Eskelsen-Garcia, now NEA’s Executive Vice President and an elementary teacher from Utah, will succeed Phoenix teacher Dennis Van Roekel on Sept. 1, and Pringle will succeed Eskelsen-Garcia. Van Roekel was term-limited to six years in the job.

But some teachers also criticized him for being not forceful enough in pushing back against public school foes. One group of teachers protested by forming their own independent alternative, the Badass Education Association. And several months ago, Massachusetts NEA members ousted their president in favor of a more outspoken teacher.

The other teachers union, the 1.5-million member American Federation of Teachers, opens its convention on July 14 in Los Angeles. AFT President Randi Weingarten has been much more critical of Obama Education Secretary Arne Duncan, especially when Duncan cheered a recent California court ruling invalidating the state’s teacher tenure and due process laws. NEA and AFT California affiliates defended those laws in court.

Eskelsen-Garcia told the NEA delegates that she wants to give teachers “a platform to fight for what is best for their students.” She added: “We know what is at stake and it is why we are who we are. It is why we are fearless and why we will not be silent when people who for their own profit and political posture subvert words like ‘reform’ or ‘accountability.’

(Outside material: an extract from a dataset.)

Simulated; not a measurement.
{"formula": "Na3Rh3GeO8", "space_group": "R-3m", "property": "band gap", "method": {"name": "HSE06, without phonons or spin–orbit coupling, but for the values that name the coupling", "program": "dft", "known_error": "In our tests on 13 compounds of Ru, Rh or Os without moments, to which it gave under 2.3 eV, HSE06's gap was always wider than the measured one, by 0.35 eV on average."}, "notes": ["If this gap lies between the filled and the empty d levels of Rh, excitations within that shell can absorb light far below it.", "Coordinates of k are in the reciprocal axes of the conventional cell."], "structure": {"cell": {"a": 6.056, "c": 16.015}, "sites": [["Na", "9d", 0.5, 0, 0.5], ["Rh", "9e", 0.5, 0, 0], ["Ge", "3a", 0, 0, 0], ["O", "6c", 0, 0, 0.2666], ["O", "18h", 0.1559, 0.8441, 0.0633]], "relaxed_in": "r²SCAN", "starting_structure": "a calculated one from the Alexandria database"}, "values": {"band_gap_eV": 3.18, "gap_type": "direct", "valence_top_at": "zone-boundary point k = (0, 0.5, 1)", "conduction_bottom_at": "zone-boundary point k = (0, 0.5, 1)", "least_direct_gap_eV": 3.18, "band_gap_with_spin_orbit_eV": 3.18}, "ground_state": {"method": "r²SCAN", "program": "dft", "energy_above_hull_meV_per_atom": 1, "band_gap_eV": 1.68, "magnetic_order": "none"}, "notes_on_the_results": {"notes": ["Spin–orbit coupling doesn't change the gap in r²SCAN on this structure, and so is taken not to change HSE06's."]}, "run_times": {"this_property": ["HSE06 single point (15 atoms, 4×4×4 k-mesh): 21 s on 16 vCPUs (Intel Xeon).", "r²SCAN+SOC single point with band energies (15 atoms, 4×4×4 k-mesh, with a search for the band edges over many further k-points): 14 s on 16 vCPUs (Intel Xeon).", "Together these used 9.3 vCPU-minutes.", "Of these, the runs added for a study of the band edges with spin–orbit coupling (methods run: r²SCAN+SOC) used 3.7 vCPU-minutes.", "A calculation may also rest on runs that weren't added for it."]}}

“For us, one thing is clear, before anything is going to get better: It’s the Testing, Stupid. Better yet, it’s the stupid testing,” she said. She called the accountability system “phony” and said it hurt students and demeans teachers. Duncan, Chief Executive Officer of the Chicago Public Schools before becoming Education Secretary, is an outspoken proponent of using tests to measure teacher effectiveness – and to hire and fire them.

“No commercial, mass-produced, industrial-strength standardized factory test should ever be used as the determining factor for any student or adult,” Eskelsen-Garcia retorted. Schools, she added, must return to “personalized and humanized instruction by giving authority to caring, competent professionals,” she declared.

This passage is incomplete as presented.